For simplicity, both approximations normality and simulation have p-scores between 0 and 1 and go the same direction (lower is better). Specifically, normality uses the cumulative distribution function of a Gaussian distribution applied to the exact z-scores, capping at 1e-6, while simulation gives an empirical p-value by definition. Both approaches lying in [0, 1] means, in practice, that a default p-score cutoff will most likely work equally well. Besides, by default, up to 250 nodes are reported (even if more nodes have a p-score lower than 0.05), since manual examination of larger networks becomes cumbersome.

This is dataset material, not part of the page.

ML estimates for known or invented materials (not calculations)

At the ML-r2SCAN+rVV10 level, tetragonal Nb<sub>5</sub>Te<sub>4</sub>(110)/orthorhombic ZrTe<sub>5</sub>(010) (remark: this method failed a lab check) shows a separation work of 0.4 J/m2. According to ML-r2SCAN+rVV10, B1 HoAs(100)/hexagonal Ta<sub>5</sub>N<sub>6</sub>(10-10) (remark: this method failed a lab check) has a separation work of 2.3 J/m2. According to ML-r2SCAN+rVV10, cubic AlP(110)/orthorhombic perovskite CaMnO<sub>3</sub>(010) (remark: this method failed a lab check) has a separation work of 2.6 J/m2. According to ML-r2SCAN+rVV10, cubic YZn(110)/tetragonal LaOBr(001) (remark: this method failed a lab check) has a separation work of 0.4 J/m2. According to ML-r2SCAN+rVV10, orthorhombic V<sub>3</sub>B<sub>4</sub>(001)/cubic Y<sub>2</sub>O<sub>3</sub>(110) (remark: this method failed a lab check) has a separation work of 1.9 J/m2. At the ML-r2SCAN+rVV10 level, cubic SnTe(111)/zircon-type HfSiO<sub>4</sub>(101) (remark: this method failed a lab check) shows a separation work of 0.9 J/m2. According to ML-r2SCAN+rVV10, F-43m BeTe(110) on Fm-3m KBr(110) (remark: this method failed a lab check) has a separation work of 0.3 J/m2. According to ML-r2SCAN+rVV10, tetragonal PbTiO<sub>3</sub>(100)/cubic ZrO<sub>2</sub>(111) (remark: this method failed a lab check) has a separation work of 1.5 J/m2. According to ML-r2SCAN+rVV10, normal spinel MgIn<sub>2</sub>S<sub>4</sub>(100)/orthorhombic BaI<sub>2</sub>(100) (remark: this method failed a lab check) has a separation work of 0.5 J/m2. At the ML-r2SCAN+rVV10 level, tetragonal Ba<sub>2</sub>HfS<sub>4</sub>(001)/tetragonal GeO<sub>2</sub>(110) (remark: this method failed a lab check) shows a separation work of 0.8 J/m2. At the ML-r2SCAN+rVV10 level, F-43m InAs(110) on Pnma Pd3B(001) (remark: this method failed a lab check) shows a separation work of 1.8 J/m2. At the ML-r2SCAN+rVV10 level, face-centered cubic Al(111)/MnSbS<sub>3</sub>(001) [C2/m] (remark: this method failed a lab check) shows a separation work of 0.7 J/m2. According to ML-r2SCAN+rVV10, tetragonal GeO<sub>2</sub>(110)/D019 Ti<sub>3</sub>Al(0001) (remark: this method failed a lab check) has a separation work of 3.7 J/m2. At the ML-r2SCAN+rVV10 level, SnSe(100) [Pnma]/tetragonal CsAgO(110) (remark: this method failed a lab check) shows a separation work of 0.4 J/m2. At the ML-r2SCAN+rVV10 level, cubic C(110)/orthorhombic Bi<sub>2</sub>S<sub>3</sub>(100) (remark: this method failed a lab check) shows a separation work of 1.3 J/m2. According to ML-r2SCAN+rVV10, hexagonal MoP(10-11)/tetragonal CuGaSe<sub>2</sub>(110), fit 2 (remark: this method failed a lab check) has a separation work of 1.7 J/m2.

Can those p-scores be used as p-values? Yes, especially those obtained by simulation (since the null distribution does not need to be Gaussian), but it would move away from the current prioritiser paradigm into a hypothesis testing one. We experimented with that and often reached trivial conclusions, like only the input nodes being significant. If you want to further pursue that idea, you may try a correction like the FDR and stratify by node category. This would prevent smaller categories (pathways, modules) from being overly penalised by larger ones (compounds, reactions). We did not fully explore this path.

As a side note, FELLA also filters out connected components that are small enough so that they could come from a random selection of nodes. If an input list is noisy (meaning the compounds are not really proximal in the network) one would expect smaller connected components, often filtered out.